I am trying to design an experiment where some factors are conditional, and I am not sure whether this can be handled properly using Custom Design or whether the design should be constructed manually.
I have one factor, X1, with a reference condition at 1, which is also the maximum value. X1 can only be varied below this reference condition, but one case of interest is also keeping it at the reference value.
For the other two factors, the structure is conditional:
So X2 and X3 are not simple continuous factors, because their continuous values only make sense when the corresponding factor is active/present.
My objective is to understand:
- The effect of X2 and/or X3 being present versus not present
- The effect of changing the level/intensity of X2 and/or X3 when they are active
- How these effects behave at different values of X1
- Whether there are interactions between X1, X2, and X3
One idea I am considering is to treat X2 and X3 as discrete numeric factors, where 0 represents OFF/absent and the non-zero values represent the active continuous range. For analysis, I would then avoid automatic coding/centering of polynomial terms so that the numeric levels are interpreted more directly.
However, I understand that this approach has drawbacks. In particular, the jump from 0 to the first non-zero level may combine two effects:
- the effect of switching the factor ON/present
- the effect of moving to the lowest active intensity/dosage
So it may not cleanly separate the activation/presence effect from the intensity/dosage effect. This could also make interaction terms harder to interpret, especially if X2 and X3 behave differently at different values of X1.

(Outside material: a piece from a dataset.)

Simulation summary

According to r2SCAN+U shifted to the HSE06 gap, MgFe2PaO6 in No. 146 has a real part of the refractive index at 589 nm with the electric field perpendicular to c of 2.24 and a n (E ∥ c, λ = 589 nm) of 2.23. At the r2SCAN+rVV10 level, ZnGaAlTe3Se in No. 1 shows a VB1–VB2 splitting of 0.02 eV.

A second approach I am currently trying is to represent X2 and X3 using both a categorical activation factor and a discrete numeric level factor:
- one categorical OFF/ON factor plus one discrete numeric level factor for X2
- one categorical absent/present factor plus one discrete numeric level factor for X3
DOE(
Custom Design,
{
Add Response( Maximize, "Y", ., ., . ),
Add Factor( Continuous, -1, 1, "X1_Level", 0 ),
Add Factor( Discrete Numeric, {0, 1, 2, 3}, "X2_Level", 0 ),
Add Factor( Categorical, {"Off", "On"}, "X2_Status", 0 ),
Add Factor( Discrete Numeric, {0, 1, 2, 3}, "X3_Level", 0 ),
Add Factor( Categorical, {"Absent", "Present"}, "X3_Status", 0 ),
Set Random Seed( 2055292721 ),
Number of Starts( 4702 ),
Add Term( {1, 0} ),
Add Term( {1, 1} ),
Add Term( {2, 1} ),
Add Potential Term( {2, 2} ),
Add Term( {3, 1} ),
Add Term( {4, 1} ),
Add Potential Term( {4, 2} ),
Add Term( {5, 1} ),
Add Term( {1, 1}, {2, 1} ),
Add Term( {1, 1}, {4, 1} ),
Add Term( {2, 1}, {4, 1} ),
Set Sample Size( 12 ),
Disallowed Combinations(
("X2_Status"n == "Off" & "X2_Level"n > 0) |
("X2_Status"n == "On" & "X2_Level"n == 0) |
("X3_Status"n == "Absent" & "X3_Level"n > 0) |
("X3_Status"n == "Present" & "X3_Level"n == 0)
),
Simulate Responses( 0 ),
Save X Matrix( 0 ),
Make Design
}
);
My concern is that the categorical status factor may be redundant, because the OFF/ON or absent/present status is already implied by the numeric level. I am therefore not sure whether this setup can truly separate the activation effect from the level/intensity effect, or whether it introduces collinearity/confounding that makes the model difficult to interpret.
My questions are:
- Is it statistically sensible to include both the status factor and the discrete numeric level factor?
- Can this setup meaningfully separate the activation effect from the level/intensity effect?
- Would it be better to use only the discrete numeric factors, with
0 = Off/Absent and 1–3 = active levels?
- Or is there a better way to handle this type of conditional factor structure in JMP Custom Design?